+++ DOCUMENT SEGMENT +++

Sign in to follow this  
Tom Backton

Floating-Point Precision

Recommended Posts

It's just a little question related to the round-off errors that result from multiplication and division of floating-point variables. I tried a simple calculation (with a scientific calculator, not with a computer, but I don't think it matters. Right?) and the result of b*c/d wasn't same as b/d*c. The last digit was different by 1. For a=b*c/d , what I usually see in code examples is a=b*c/d; , not a=b/d*c;. In longer calculations too, usually division is the last operation to take place (for example, a=b*c*d/(e*f);). Is there a difference in the round-off error between multiplication and division? Is multiplication done first so that the effect of the error on the next calculation is smaller? In my C++ code, should I prefer placing the division after the multiplication of the average error is mathematically exactly the same in all cases?

Share this post


Link to post
Share on other sites
The ins and outs of maintaining floating point accuracy can actually get rather intricate. A full answer to your query would probably take many pages, unfortunately.

I rather liked the chapter in Christer Ericson's book "Real-Time Collision Detection" on the subject.

As to whether or not multiplication or division occurs first, that is simply down to operator precedence. In C++, multiplication has higher precedence than division.

+++

WHAT THE TASK ASKS:
List every code statement ending in a semicolon that appears in the forum thread on floating-point precision above.

+++ INFORMATION SUPPLIED +++

We ran RPBE-D3//r2SCAN+rVV10 on W(CO)6 adsorbed on hydroxylated monoclinic HfO2(-111) with 2.3 × 10¹⁴ terminal and 2.3 × 10¹⁴ bridging OH per cm² (coverage 0.76 per nm², intact) (remark: not checked against measurements; a bond of the surface opens) and found that its adsorption energy (negative if bound) is -0.42 eV.
We ran rev-vdW-DF2//r2SCAN+rVV10 on TiCl4 on unpassivated GaSb(110) (coverage 0.63 per nm², intact) (remark: the same calculation in r2SCAN+rVV10 missed its lab check) and found that its adsorption energy (negative if bound) is -0.67 eV.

+++

RESPONSE BELOW:
a=b*c/d;
a=b/d*c;
a=b*c*d/(e*f);